[DOCUMENT EXCERPT — start]

As tech investors are acknowledging the drawbacks of PLPs and entrepreneurs are wielding more power, today, the more common liquidation preference is a non-participating liquidation preference (NPLP). The fairest NPLP mechanism, and the one you should fight for, is that in the event of an exit, the investor will receive the higher of (i) its investment; or (ii) its pro-rata portion of the proceeds.
This NPLP mitigates the gap between the parties and provides the investor with the comfort it needs, while allowing the founder to benefit more from an exit.
Milestones. As investing in an early stage startup is a high risk investment, some investors seek to limit the risk by splitting their investment into installments based on performance milestones. Although every founder that I met believes he/she can meet such milestones, it is highly recommended not to include a performance milestones mechanism in your early finance rounds.
Most startups start with a great idea that evolves. During the journey of a young startup, the founders learn their market and understand better the pain and their client (B2B/B2C?). As a necessary result, the idea will be reshaped, the product will be redefined and the company’s targets may change (not always a full pivot). As a result, previously agreed milestones might become irrelevant. So in order to meet the money, you will need to renegotiate the investment terms, or worse, pursue a route that is not in the best interests of the company purely for the sake of achieving the milestone.
An additional issue with investments based on milestones, is that typically the agreed milestones are too vague and then there is often a dispute as to whether they have been achieved or not.
Further, bear in mind that milestones give the investor a way out from its commitment. Perhaps the market or the investor’s cash flow changed and in order to avoid payment, it will simply claim that the company did not hit the relevant milestone (although not polite, I have seen this happen).
If you have no option, then make sure the milestone definition is crystal clear with no room for ambiguity, only issue the corresponding equity upon receipt of the relevant payment and you can include a penalty mechanism.
Veto rights. As following an investment, the investor will be a minority shareholder in the company, it may ask for negative control – the right to block various resolutions at the board and shareholders levels. Such rights are commonly known as “veto rights”, “protective provisions” or “restricted provisions”.
Although the best solution is not to grant veto rights, certain investors (mainly VCs) will insist on them.
Two main points you should bear in mind when you tackle this point: (i) it is common to discuss, negotiate and narrow the scope of the requested veto rights; (ii) the number of veto rights is less important than their essence. It is critical to try to avoid vetoes on future investment rounds (this provision can appear in different shapes and form – beware!) and too much involvement in the day to day management of the venture.
Conclusion. Today, we are in a “founders market” – most investors (including major VCs) are looking for early stage startups in order to have a foot in the door in the “next best big thing”. The desire to invest in a strong team with a disrupting idea is strong – try to leverage it!
The issues above are only a small part of the provisions that will be discussed during investment negotiations, however they can have a dramatic impact on the future of your company, and should not be taken lightly.

[DOCUMENT EXCERPT — finish]

WHAT NEEDS TO BE DONE — Check these statements against the passage on startup investment terms and, for each, reply yes if it agrees or no if it does not, quoting the words that decide it: (a) Performance milestones are advisable in early finance rounds. (b) Agreed milestones are typically too vague. (c) How many veto rights there are matters more than their essence.

[INFORMATION SHOWN — start]

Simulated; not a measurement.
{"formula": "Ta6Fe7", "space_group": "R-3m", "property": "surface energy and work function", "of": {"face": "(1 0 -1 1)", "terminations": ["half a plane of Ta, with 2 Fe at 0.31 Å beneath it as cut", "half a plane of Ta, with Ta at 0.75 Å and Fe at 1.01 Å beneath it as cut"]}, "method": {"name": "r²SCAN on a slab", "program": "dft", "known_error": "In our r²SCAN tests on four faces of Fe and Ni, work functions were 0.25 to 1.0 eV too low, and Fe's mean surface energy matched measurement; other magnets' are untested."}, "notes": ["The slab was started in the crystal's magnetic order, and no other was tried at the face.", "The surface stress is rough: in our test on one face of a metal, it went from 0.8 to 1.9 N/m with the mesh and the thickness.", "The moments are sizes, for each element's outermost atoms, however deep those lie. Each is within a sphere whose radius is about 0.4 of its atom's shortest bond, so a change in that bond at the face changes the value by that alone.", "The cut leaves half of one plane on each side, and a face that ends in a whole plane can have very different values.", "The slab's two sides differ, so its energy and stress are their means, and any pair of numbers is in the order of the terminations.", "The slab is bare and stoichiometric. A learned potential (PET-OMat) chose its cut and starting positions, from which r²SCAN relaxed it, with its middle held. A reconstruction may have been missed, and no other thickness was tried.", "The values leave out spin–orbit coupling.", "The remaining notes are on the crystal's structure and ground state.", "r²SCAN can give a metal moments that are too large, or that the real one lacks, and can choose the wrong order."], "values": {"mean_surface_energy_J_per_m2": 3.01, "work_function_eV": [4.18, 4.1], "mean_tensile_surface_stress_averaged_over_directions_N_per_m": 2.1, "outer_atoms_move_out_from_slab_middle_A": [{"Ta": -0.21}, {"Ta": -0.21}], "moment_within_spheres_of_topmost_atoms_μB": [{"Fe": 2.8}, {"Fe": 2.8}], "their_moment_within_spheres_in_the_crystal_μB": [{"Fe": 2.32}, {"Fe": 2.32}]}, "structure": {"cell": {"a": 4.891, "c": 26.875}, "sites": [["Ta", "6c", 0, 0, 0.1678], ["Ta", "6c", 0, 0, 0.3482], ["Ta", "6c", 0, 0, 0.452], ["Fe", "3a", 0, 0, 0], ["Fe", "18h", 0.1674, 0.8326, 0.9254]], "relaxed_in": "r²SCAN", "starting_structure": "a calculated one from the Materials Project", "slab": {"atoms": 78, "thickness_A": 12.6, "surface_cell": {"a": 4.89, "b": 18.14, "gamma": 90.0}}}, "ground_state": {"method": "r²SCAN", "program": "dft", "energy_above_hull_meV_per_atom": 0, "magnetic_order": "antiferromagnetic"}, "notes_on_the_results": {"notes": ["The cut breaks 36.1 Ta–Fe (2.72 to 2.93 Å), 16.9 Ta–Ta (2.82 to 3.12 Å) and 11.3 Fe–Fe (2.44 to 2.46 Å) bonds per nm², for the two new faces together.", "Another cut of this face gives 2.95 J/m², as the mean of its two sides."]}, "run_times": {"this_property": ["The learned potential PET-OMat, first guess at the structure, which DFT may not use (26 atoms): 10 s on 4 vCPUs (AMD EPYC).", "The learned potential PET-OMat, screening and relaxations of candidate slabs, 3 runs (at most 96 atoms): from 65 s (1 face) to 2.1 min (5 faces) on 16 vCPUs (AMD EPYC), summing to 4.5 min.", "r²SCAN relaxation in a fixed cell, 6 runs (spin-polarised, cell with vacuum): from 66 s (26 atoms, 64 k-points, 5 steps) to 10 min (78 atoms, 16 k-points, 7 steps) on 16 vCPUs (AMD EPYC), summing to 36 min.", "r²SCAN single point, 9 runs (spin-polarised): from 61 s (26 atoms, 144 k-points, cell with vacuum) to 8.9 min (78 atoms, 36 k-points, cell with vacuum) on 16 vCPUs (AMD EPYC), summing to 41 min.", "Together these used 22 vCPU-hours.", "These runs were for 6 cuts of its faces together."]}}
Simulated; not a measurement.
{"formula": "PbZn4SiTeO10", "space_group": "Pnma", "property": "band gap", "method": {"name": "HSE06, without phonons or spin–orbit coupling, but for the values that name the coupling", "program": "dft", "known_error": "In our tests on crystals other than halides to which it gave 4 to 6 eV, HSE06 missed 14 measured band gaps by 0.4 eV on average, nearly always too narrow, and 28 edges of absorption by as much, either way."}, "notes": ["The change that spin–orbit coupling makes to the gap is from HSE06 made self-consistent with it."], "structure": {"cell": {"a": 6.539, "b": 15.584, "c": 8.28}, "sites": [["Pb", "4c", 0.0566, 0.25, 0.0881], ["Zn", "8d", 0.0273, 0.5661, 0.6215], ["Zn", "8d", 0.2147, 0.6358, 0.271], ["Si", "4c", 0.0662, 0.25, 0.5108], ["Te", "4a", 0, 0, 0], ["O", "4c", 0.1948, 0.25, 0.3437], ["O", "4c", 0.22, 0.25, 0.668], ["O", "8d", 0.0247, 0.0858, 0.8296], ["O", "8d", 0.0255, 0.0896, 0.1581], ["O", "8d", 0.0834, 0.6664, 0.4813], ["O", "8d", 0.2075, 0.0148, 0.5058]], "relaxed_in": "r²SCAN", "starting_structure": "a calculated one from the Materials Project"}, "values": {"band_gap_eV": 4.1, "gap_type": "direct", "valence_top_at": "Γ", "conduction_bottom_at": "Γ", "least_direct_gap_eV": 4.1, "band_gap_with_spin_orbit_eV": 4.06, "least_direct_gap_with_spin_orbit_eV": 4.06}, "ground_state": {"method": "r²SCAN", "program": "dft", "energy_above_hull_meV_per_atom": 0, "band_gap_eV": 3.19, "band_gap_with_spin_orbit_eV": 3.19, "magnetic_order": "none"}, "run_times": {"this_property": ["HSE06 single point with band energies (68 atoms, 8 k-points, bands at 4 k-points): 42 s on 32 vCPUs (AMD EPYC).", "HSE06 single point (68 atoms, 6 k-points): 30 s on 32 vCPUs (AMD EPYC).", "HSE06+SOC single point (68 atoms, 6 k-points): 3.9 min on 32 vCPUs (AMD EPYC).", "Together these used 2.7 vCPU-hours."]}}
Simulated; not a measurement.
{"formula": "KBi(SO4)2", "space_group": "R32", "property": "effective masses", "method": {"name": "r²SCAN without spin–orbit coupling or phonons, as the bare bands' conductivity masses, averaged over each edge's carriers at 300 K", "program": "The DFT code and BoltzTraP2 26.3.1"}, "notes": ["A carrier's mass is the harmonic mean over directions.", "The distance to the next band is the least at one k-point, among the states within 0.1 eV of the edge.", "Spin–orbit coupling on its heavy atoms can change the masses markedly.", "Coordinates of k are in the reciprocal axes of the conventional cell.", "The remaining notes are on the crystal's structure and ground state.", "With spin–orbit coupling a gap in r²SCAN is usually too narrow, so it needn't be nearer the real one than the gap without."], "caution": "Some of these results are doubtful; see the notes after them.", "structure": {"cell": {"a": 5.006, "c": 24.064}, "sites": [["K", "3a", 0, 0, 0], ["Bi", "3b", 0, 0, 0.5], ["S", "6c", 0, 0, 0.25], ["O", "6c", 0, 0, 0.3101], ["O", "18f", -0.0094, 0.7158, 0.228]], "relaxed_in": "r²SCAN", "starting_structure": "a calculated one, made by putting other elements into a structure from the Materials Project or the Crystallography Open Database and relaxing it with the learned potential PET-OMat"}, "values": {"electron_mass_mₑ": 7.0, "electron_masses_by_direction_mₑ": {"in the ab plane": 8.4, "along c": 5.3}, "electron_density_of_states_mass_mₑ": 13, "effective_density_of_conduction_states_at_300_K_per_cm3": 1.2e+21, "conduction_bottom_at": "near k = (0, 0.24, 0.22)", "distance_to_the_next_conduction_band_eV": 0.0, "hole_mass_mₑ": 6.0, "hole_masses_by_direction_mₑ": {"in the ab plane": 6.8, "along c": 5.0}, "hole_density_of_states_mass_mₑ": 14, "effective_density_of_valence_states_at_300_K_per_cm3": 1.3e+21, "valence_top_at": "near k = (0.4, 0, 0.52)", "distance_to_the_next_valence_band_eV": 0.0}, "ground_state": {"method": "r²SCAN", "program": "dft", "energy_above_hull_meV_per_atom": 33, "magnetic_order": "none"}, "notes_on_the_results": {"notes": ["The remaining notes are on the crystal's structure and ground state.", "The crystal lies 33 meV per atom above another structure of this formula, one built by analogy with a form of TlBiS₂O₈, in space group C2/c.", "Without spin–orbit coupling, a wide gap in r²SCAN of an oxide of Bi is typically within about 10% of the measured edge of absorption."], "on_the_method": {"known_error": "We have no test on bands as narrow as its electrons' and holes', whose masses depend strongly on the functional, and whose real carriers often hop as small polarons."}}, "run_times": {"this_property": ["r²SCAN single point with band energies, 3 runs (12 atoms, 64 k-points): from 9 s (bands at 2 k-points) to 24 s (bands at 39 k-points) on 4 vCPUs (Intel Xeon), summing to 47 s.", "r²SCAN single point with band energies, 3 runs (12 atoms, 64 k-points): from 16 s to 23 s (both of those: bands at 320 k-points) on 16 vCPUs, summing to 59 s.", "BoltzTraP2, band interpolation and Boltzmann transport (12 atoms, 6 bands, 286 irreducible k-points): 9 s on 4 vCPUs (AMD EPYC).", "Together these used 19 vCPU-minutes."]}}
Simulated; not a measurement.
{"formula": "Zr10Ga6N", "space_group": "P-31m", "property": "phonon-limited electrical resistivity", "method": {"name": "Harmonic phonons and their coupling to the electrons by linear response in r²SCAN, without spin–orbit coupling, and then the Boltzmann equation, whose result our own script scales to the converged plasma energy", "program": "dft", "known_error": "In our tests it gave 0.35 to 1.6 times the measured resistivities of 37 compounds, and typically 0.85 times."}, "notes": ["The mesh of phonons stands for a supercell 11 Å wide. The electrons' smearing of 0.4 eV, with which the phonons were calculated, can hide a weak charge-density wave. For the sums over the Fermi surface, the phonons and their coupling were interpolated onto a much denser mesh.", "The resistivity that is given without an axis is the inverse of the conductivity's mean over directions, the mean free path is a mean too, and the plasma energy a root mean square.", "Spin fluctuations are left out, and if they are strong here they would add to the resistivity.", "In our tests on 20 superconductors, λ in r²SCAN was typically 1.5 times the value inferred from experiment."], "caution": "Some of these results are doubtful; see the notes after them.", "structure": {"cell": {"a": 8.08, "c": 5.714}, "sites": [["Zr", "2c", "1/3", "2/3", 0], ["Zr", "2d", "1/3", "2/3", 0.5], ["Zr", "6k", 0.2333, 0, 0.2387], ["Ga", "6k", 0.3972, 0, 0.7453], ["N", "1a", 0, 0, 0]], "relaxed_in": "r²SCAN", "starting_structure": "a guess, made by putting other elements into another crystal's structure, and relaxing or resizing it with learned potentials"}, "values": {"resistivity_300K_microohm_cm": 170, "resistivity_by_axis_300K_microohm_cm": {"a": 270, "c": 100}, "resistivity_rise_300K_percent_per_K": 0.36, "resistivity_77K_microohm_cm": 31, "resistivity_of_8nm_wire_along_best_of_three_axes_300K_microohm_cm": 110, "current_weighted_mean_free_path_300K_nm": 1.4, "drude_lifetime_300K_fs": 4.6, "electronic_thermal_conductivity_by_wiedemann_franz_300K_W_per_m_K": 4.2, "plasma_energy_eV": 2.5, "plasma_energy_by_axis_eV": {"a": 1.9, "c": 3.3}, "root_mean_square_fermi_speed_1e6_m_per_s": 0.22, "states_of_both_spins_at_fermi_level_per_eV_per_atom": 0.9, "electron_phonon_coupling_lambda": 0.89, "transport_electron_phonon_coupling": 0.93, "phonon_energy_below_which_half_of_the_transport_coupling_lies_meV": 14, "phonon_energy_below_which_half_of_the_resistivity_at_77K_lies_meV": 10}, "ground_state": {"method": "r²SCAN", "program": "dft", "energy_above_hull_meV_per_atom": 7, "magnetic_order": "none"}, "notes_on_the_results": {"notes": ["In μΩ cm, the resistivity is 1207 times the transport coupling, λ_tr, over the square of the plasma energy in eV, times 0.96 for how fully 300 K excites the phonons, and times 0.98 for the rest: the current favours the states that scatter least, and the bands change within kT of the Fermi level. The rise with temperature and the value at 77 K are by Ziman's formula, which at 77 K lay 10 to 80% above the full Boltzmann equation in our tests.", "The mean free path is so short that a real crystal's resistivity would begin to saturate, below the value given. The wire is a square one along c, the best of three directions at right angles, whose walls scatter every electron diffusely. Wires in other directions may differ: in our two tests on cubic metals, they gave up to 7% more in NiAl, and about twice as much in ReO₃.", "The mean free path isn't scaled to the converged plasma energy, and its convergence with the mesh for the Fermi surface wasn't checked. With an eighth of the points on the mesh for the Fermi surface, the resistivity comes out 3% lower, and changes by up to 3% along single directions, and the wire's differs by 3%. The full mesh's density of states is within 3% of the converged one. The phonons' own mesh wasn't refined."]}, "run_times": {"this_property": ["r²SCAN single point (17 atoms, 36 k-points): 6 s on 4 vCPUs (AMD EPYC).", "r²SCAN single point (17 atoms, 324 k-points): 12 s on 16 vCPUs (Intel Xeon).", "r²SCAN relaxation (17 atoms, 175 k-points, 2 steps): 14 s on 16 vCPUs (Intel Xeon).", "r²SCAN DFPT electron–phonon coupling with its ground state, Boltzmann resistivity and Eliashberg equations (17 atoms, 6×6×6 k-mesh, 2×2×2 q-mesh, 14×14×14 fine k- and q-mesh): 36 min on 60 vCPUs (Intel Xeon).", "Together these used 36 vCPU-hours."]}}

[INFORMATION SHOWN — finish]

OUTPUT FOR THIS EXERCISE —
(a) No: "it is highly recommended not to include a performance milestones mechanism in your early finance rounds".
(b) Yes: "typically the agreed milestones are too vague".
(c) No: "the number of veto rights is less important than their essence".